Property/fire insurance Your mortgage lender may require proof of property/fire insurance that covers the replacement value of your home and its contents.

Typical housing costs When purchasing a new home, there will always be additional costs you should consider when making a monthly budget. Things like…

Property tax.
Your property tax is a levy that you as an owner are required to pay to the governing authority of the jurisdiction in which your property is located. It is usually paid to your municipality (Town of Whitby, for example). You can pay your property tax online, over the telephone, through mail, or in person with most financial institutions.

Property insurance.
Your friends, family and neighbours will be able to give you an idea of how much you can expect to pay.

Heating/hydro/water.
These rates can vary significantly depending on a number of factors such as the size of your family, frequency of usage and municipality.
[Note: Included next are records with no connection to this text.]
With r2SCAN+rVV10, we obtain for the band of the antisymmetric Si-H stretch of SiH2 bonded to Ge and Si (mixed with the Si-H stretch of SiH2 bonded to Si; one mode per cell) at the reacting site after the step Si2H6(g) → Si2H5* + H* (at the two atoms of one dimer (bare Si and bare Ge)) on bare Si(001)-2×1 (2.4 nm² per periodic cell) (remark: not checked against measurements; this method's intensities are noisy on Si and Ge, and weak ones by twofold or more; the product may have lower forms) an infrared intensity (per cell, field normal to the surface) of 1.8 km/mol. Calculations on the band of the antisymmetric Si-O stretch of O bonded to two Si (one mode per cell) at the reacting site after the step O-H* + SiHCl3 → O-SiHCl2* + HCl on SiO₂ (amorphous, surface OH: 4.1 nm⁻²) (1.5 nm² per periodic cell) with DFT (PBEsol) (remark: not checked against measurements; one small patch, and a learned potential made the glass; the product may have lower forms) yield an infrared intensity (per cell, field normal to the surface) of 240 km/mol. With DFT (PBEsol), we obtain for the band of the Ge-H stretch of GeH bonded to Ge and two Si (mixed with the Ge-H stretch of GeH bonded to two Ge and Si; 2 modes per cell) on Si0.5Ge0.5(100), with OH on each dimer's Si and H on its Ge, on alternate sides of the row (1.2 nm² per periodic cell) (remark: not checked against measurements; one random arrangement of the alloy) an infrared intensity (per cell, field normal to the surface) of 29 km/mol. Calculations on the band of the bend of OH bonded to two Hf (the 2nd highest in wavenumber of 4 such; one mode per cell) at the reacting site after the step O-H* + SiMe3(NMe2) → O-SiMe3* + HNMe2 on hydroxylated monoclinic HfO2(-111), with 2.3 terminal OH and 2.3 bridging OH per nm² (1.3 nm² cell) with r2SCAN+rVV10 (remark: not checked against measurements; the product may have lower forms) yield an infrared intensity (per cell, field normal to the surface) of 11 km/mol. Calculations on the band of the scissor of NH2 bonded to Si (mixed with the antisymmetric deformation of CH3 bonded to N; one mode per cell) at the reacting site after the step N-H* + SiMe2(NMe2)2 → N-SiMe2(NMe2)* + HNMe2 on (0001)-oriented β-Si₃N₄ with 6.0 NH₂ and 6.0 NH surface species per nm² (1.5 nm² per periodic cell) with rev-vdW-DF2 (remark: not checked against measurements; the product may have lower forms) yield an infrared intensity (per cell, field normal to the surface) of 5.2 km/mol. Calculations on the band of the Ge-S stretch of SH bonded to Ge (one mode per cell) at the reacting site after the step H2S(g) → SH* + H* (at two bonded surface atoms (bare Ge and bare Ge)) on H-terminated Ge(110) (apart from the reaction site) (1.4 nm² per periodic cell) with r2SCAN+rVV10 (remark: not checked against measurements; this method's intensities are noisy on Si and Ge, and weak ones by twofold or more; the product may have lower forms) yield an infrared intensity (per cell, field normal to the surface) of 6.3 km/mol. Calculations on the band of the bend of OH bonded to two Al (the 2nd highest in wavenumber of 3 such; 2 modes per cell) at the reacting site after the step O-H* + MoF6 → O-MoF5* + HF on hydroxylated α-Al₂O₃(0001) with a bridging OH density of 15.3 nm⁻² (1.4 nm² per periodic cell) with DFT (PBEsol) (remark: not checked against measurements; the product may have lower forms; rough, from few k-points) yield an infrared intensity (per cell, summed over both in-plane directions) of 840 km/mol. Calculations on the band of the bend of NH bonded to Al and Hf (mixed with the rock of NH2 bonded to Al; the lower in wavenumber of 2 such; one mode per cell) at the reacting site after the step N-H* + Hf(NEtMe)4 → N-Hf(NEtMe)3* + HNEtMe on NH₂/H-terminated AlN(101̄0) (one NH₂ on each surface Al, one H on each surface N) (0.9 nm² per periodic cell) with DFT (PBEsol) (remark: not checked against measurements; the product may have lower forms) yield an infrared intensity (per cell, field normal to the surface) of 1.0 km/mol. Calculations on the band of the C-H stretch of CH3 bonded to three Ru (one mode per cell) at the reacting site before the step Me* + H* → CH4 (earlier: CH4 dissociates at a bond to H) on clean Ru(0001) (1.0 nm² per periodic cell) with DFT (PBEsol) (remark: not checked against measurements) yield an infrared intensity (per cell, field normal to the surface) of 0.3 km/mol.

Task: estimate the PET-OMAD-S (machine-learned potential) result for iridium replacing hafnium in Co2HfSi2 (cobalt hafnium silicide) [I4/mmm] (1 out of 5).
Answer: energy of substitution 3.25 eV

Task: estimate the r2SCAN+D3(BJ) result for tungsten replacing molybdenum in TaMoS3Te [P2/m] (1 out of 4).
Answer: energy of substitution 0.33 eV

Task: estimate the r²SCAN result for niobium replacing scandium in thortveitite (Sc2Si2O7) [C2/m] (1 out of 6).
Answer: energy of substitution 4.78 eV

Task: estimate the PET-MAD-S 1.6 (machine-learned potential) result for antimony replacing sulfur (next to 3 Sn) in ZrSn3S4Se4 [C2/m] (1 out of 8).
Answer: energy of substitution 1.55 eV

Q: What does optPBE-vdW give for bismuth replacing tin (next to 2 Ge and 2 Sn) in Si2GeSn [Pmm2] (1 out of 8) (remark: doubtful: it includes the strain energy of another functional's geometry)?
A: The energy of substitution is 0.82 eV.

Q: What does r2SCAN+rVV10 give for yttrium replacing scandium in CaScCuS3 (calcium scandium copper sulfide) [Cmcm] (1 out of 6)?
A: The energy of substitution is -0.44 eV.

Task: estimate the PET-OMat-S (machine-learned potential) result for lithium replacing gallium in Cu7GaSi2 (copper gallium silicide) [I4/mmm] (1 out of 5).
Answer: energy of substitution 0.12 eV

Q: What does HSE06 give for Sc substituting for Ti in TiTaWAl [F-43m] (1 in 8)?
A: The energy of substitution is 0.37 eV.

Q: What does PET-MAD-S 1.6 (machine-learned potential) give for arsenic replacing tellurium (site 2 of 4) in HgZn5Te6 (mercury zinc telluride) [R3] (1 out of 12)?
A: The energy of substitution is 1.16 eV.

Task: estimate the LDA result for potassium replacing titanium (15-fold site) in Ti5Sn3 intermetallic [P63/mcm] (1 out of 20) (remark: doubtful: it includes the strain energy of another functional's geometry).
Answer: energy of substitution 2.88 eV

Q: What does HSE06 give for selenium replacing boron in Sc2TiRh5B2 (scandium titanium rhodium boride) [P4/mbm] (1 out of 8) (remark: doubtful: it includes the strain energy of another functional's geometry)?
A: The energy of substitution is 1.78 eV.

Task: estimate the MS0 result for zirconium replacing bismuth (site 3 of 3) in Bi3InTe6 (bismuth indium telluride) [Cm] (1 out of 9) (remark: doubtful: it includes the strain energy of another functional's geometry).
Answer: energy of substitution -1.39 eV

Q: What does MACE-MPA-0 (machine-learned potential) give for bromine replacing iodine in RbSr2O6I [R-3] (1 out of 4)?
A: The energy of substitution is 4.98 eV.

Task: estimate the HSE06 result for beryllium replacing silicon in B20 NiSi [P213] (1 out of 16) (remark: doubtful: it includes the strain energy of another functional's geometry).
Answer: energy of substitution -1.31 eV

Q: What does PBEsol give for mercury replacing indium in AuAg2In intermetallic [P4/mmm] (1 out of 8)?
A: The energy of substitution is 0.29 eV.

Q: What does MACE-MPA-0+D3(BJ) (machine-learned potential) give for antimony replacing arsenic (site 1 of 4) in anorpiment (As2S3) [P-1] (1 out of 16)?
A: The energy of substitution is -0.22 eV.

Task: estimate the SOGGA result for lanthanum replacing barium in BaAu3Si (barium gold silicide) [C2/m] (1 out of 6) (remark: doubtful: it includes the strain energy of another functional's geometry).
Answer: energy of substitution -0.35 eV

Q: What does PET-MAD-S 1.6 (machine-learned potential) give for thallium replacing mercury in AgHg2GaSe4 (silver mercury gallium selenide) [I-42m] (1 out of 8)?
A: The energy of substitution is 0.10 eV.

Task: estimate the PBEsol result for silver replacing iridium (4-fold site) in Mg2TiIr5B2 (magnesium titanium iridium boride) [P4/mbm] (1 out of 20).
Answer: energy of substitution 2.07 eV

Q: What does HSE06 give for chlorine replacing fluorine (site 1 of 3) in a sheet of In3SeF7 (1 out of 21)?
A: The energy of substitution is 1.47 eV.

Task: estimate the HSE06 result for Sn substituting for In (14-fold site) in Ca4MgIn3 [R-3m] (1 in 12).
Answer: energy of substitution -0.45 eV

Q: What does SevenNet-l3i5 (machine-learned potential) give for cadmium replacing magnesium in Mg2AuAg intermetallic [Fm-3m] (1 out of 16)?
A: The energy of substitution is 0.53 eV.

Q: What does r2SCAN+SOC give for gallium replacing aluminum in La2PtAl intermetallic [R3m] (1 out of 8) (remark: doubtful: it includes the strain energy of another functional's geometry)?
A: The energy of substitution is -0.22 eV.

Task: estimate the LDA result for silver replacing tungsten in tetragonal WO3 [P4/ncc] (1 out of 8) (remark: doubtful: it includes the strain energy of another functional's geometry).
Answer: energy of substitution 13.01 eV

When the (010) CoCaTeO5 surface (C2/c, no. 15) (9.2 Å thick film) is calculated with HSE06, the mean distance to the nearest neighbour is 1.916 Å, the distance between the film's outermost nuclei is 7.995 Å and the shortest distance between two atoms is 1.741 Å.
We ran r²SCAN on the (110) AlZnMg3 surface (C2/m, no. 12) (8.4 Å thick film) and found that its mean distance to the nearest neighbour is 2.793 Å, its distance between the film's outermost nuclei is 8.295 Å and its shortest distance between two atoms is 2.694 Å.
We ran HSE06 on the (101) scheelite-type BiLiF4 surface (4.8 Å thick film) and found that its mean distance to the nearest neighbour is 1.933 Å, its distance between the film's outermost nuclei is 3.877 Å and its shortest distance between two atoms is 1.822 Å.
We ran r²SCAN on the (001) InZnSr3 surface (Cmcm, no. 63) (11.3 Å thick film) and found that its mean distance to the nearest neighbour is 3.310 Å, its distance between the film's outermost nuclei is 8.701 Å and its shortest distance between two atoms is 3.207 Å.
When the (110) surface of V2AgO6 (P-1) (9.9 Å film) is calculated with PBEsol, the mean distance to the nearest neighbour is 1.734 Å, the distance between the film's outermost nuclei is 9.116 Å and the shortest distance between two atoms is 1.653 Å.
When the (11-20) Sn6InCu3Au2 surface (R-3, no. 148) (7.5 Å thick film) is calculated with r²SCAN, the mean distance to the nearest neighbour is 2.634 Å, the distance between the film's outermost nuclei is 6.297 Å and the shortest distance between two atoms is 2.600 Å.
We ran r²SCAN on the (110) alpha-ZrSi surface (5.0 Å thick film) and found that its mean distance to the nearest neighbour is 2.557 Å, its distance between the film's outermost nuclei is 4.806 Å and its shortest distance between two atoms is 2.356 Å.
We ran PBEsol on a (001) film of In2Ag6Au3 (~10 Å thick, indexed on the ordered crystal's axes, outermost Ag replaced by Bi) and found that its mean distance to the nearest neighbour is 2.863 Å, its height between the outermost atoms is 9.672 Å and its distance from a replaced site to the nearest atom of the rest of the film is 2.943 Å.
When the (11-20) Au2InSb surface (P-6m2, no. 187) (4.3 Å thick film) is calculated with r²SCAN, the mean distance to the nearest neighbour is 2.748 Å, the distance between the film's outermost nuclei is 3.254 Å and the shortest distance between two atoms is 2.718 Å.
We ran PBEsol on the (0001) surface of AmCl3 (P63/m) (8.2 Å film) and found that its mean distance to the nearest neighbour is 2.686 Å, its distance between the film's outermost nuclei is 6.823 Å and its shortest distance between two atoms is 2.661 Å.
We ran r²SCAN on the (100) Pt7ZrGe2 surface (I4/mmm, no. 139) (8.0 Å thick film) and found that its mean distance to the nearest neighbour is 2.551 Å, its distance between the film's outermost nuclei is 6.377 Å and its shortest distance between two atoms is 2.473 Å.
When the (11-20) AlZnCu2Sc4 surface (R-3m, no. 166) (7.0 Å thick film) is calculated with r²SCAN, the mean distance to the nearest neighbour is 2.751 Å, the distance between the film's outermost nuclei is 5.228 Å and the shortest distance between two atoms is 2.614 Å.
When the (10-11) NiIr4 surface (R-3m, no. 166) (9.3 Å thick film) is calculated with r²SCAN, the mean distance to the nearest neighbour is 2.560 Å, the distance between the film's outermost nuclei is 8.407 Å and the shortest distance between two atoms is 2.513 Å.
When the (100) PdV surface (Pnma, no. 62) (4.6 Å thick film) is calculated with r²SCAN, the mean distance to the nearest neighbour is 2.258 Å, the distance between the film's outermost nuclei is 3.363 Å and the shortest distance between two atoms is 1.942 Å.
We ran PBEsol on the (100) Mn2PuSi2 surface (I4/mmm, no. 139) (5.7 Å thick film) (remark: doubtful) and found that its mean distance to the nearest neighbour is 2.424 Å, its distance between the film's outermost nuclei is 3.795 Å and its shortest distance between two atoms is 2.282 Å.
We ran r²SCAN on the (110) NbTiCN surface (I41md, no. 109) (4.6 Å thick film) and found that its mean distance to the nearest neighbour is 2.063 Å, its distance between the film's outermost nuclei is 3.158 Å and its shortest distance between two atoms is 2.000 Å.
We ran r²SCAN on the (100) Ru2SrSiP surface (I4mm, no. 107) (6.2 Å thick film) and found that its mean distance to the nearest neighbour is 2.489 Å, its distance between the film's outermost nuclei is 4.763 Å and its shortest distance between two atoms is 2.252 Å.
When the (100) GaPd2LaGe surface (P4/nmm, no. 129) (6.5 Å thick film) is calculated with r²SCAN, the mean distance to the nearest neighbour is 2.626 Å, the distance between the film's outermost nuclei is 4.383 Å and the shortest distance between two atoms is 2.424 Å.
When the (100) SnAg2LaGe surface (I4mm, no. 107) (6.6 Å thick film) is calculated with r²SCAN, the mean distance to the nearest neighbour is 2.740 Å, the distance between the film's outermost nuclei is 5.348 Å and the shortest distance between two atoms is 2.586 Å.
We ran r²SCAN on the (010) CoTiP surface (Pnma, no. 62) (7.0 Å thick film) and found that its mean distance to the nearest neighbour is 2.287 Å, its distance between the film's outermost nuclei is 5.525 Å and its shortest distance between two atoms is 2.132 Å.
We ran r²SCAN on the (100) GaMnGe surface (I4/mmm, no. 139) (7.8 Å thick film) and found that its mean distance to the nearest neighbour is 2.547 Å, its distance between the film's outermost nuclei is 6.571 Å and its shortest distance between two atoms is 2.483 Å.
We ran HSE06 on the (010) InCuSrSe3 surface (P21/m, no. 11) (10.1 Å thick film) and found that its mean distance to the nearest neighbour is 2.581 Å, its distance between the film's outermost nuclei is 10.57 Å and its shortest distance between two atoms is 2.368 Å.
When a (110) film of ZnTa8 (ca. 14 Å thick, outermost tantalum exchanged for titanium) is calculated with PBEsol, the mean distance to the nearest neighbour is 2.722 Å, the height between the outermost atoms is 11.02 Å and the distance from a replaced site to the nearest atom of the rest of the film is 2.673 Å.
We ran r²SCAN on the (001) surface of PdSnS (P213) (12.2 Å film) and found that its mean distance to the nearest neighbour is 2.437 Å, its distance between the film's outermost nuclei is 10.50 Å and its shortest distance between two atoms is 2.312 Å.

Asking friends or family with similar size homes will help.

Maintenance/repair.
Homeowners must also budget for ongoing maintenance and repairs that their home may require over the years. Things like painting, caulking, eavestrough cleaning, etc. If you’re purchasing a condo townhome or condominium unit, you will also have to pay for condo maintenance fees that may cover grass cutting and snow removal.

Mortgage life insurance
(OPTIONAL). This insurance protects your family from paying your mortgage if you become ill or get into an accident. Your mortgage life insurance can help pay your mortgage principal amount, accrued interest, or any balances left in your tax account. This coverage is a flexible and low-cost way to protect one of your largest financial obligations.

Other considerations.
This includes loans, car payments, credit card debt, gas, TV, Internet, cell phone, child care, groceries, retirements savings, etc. These are costs that every homeowner must budget for in addition to their mortgage.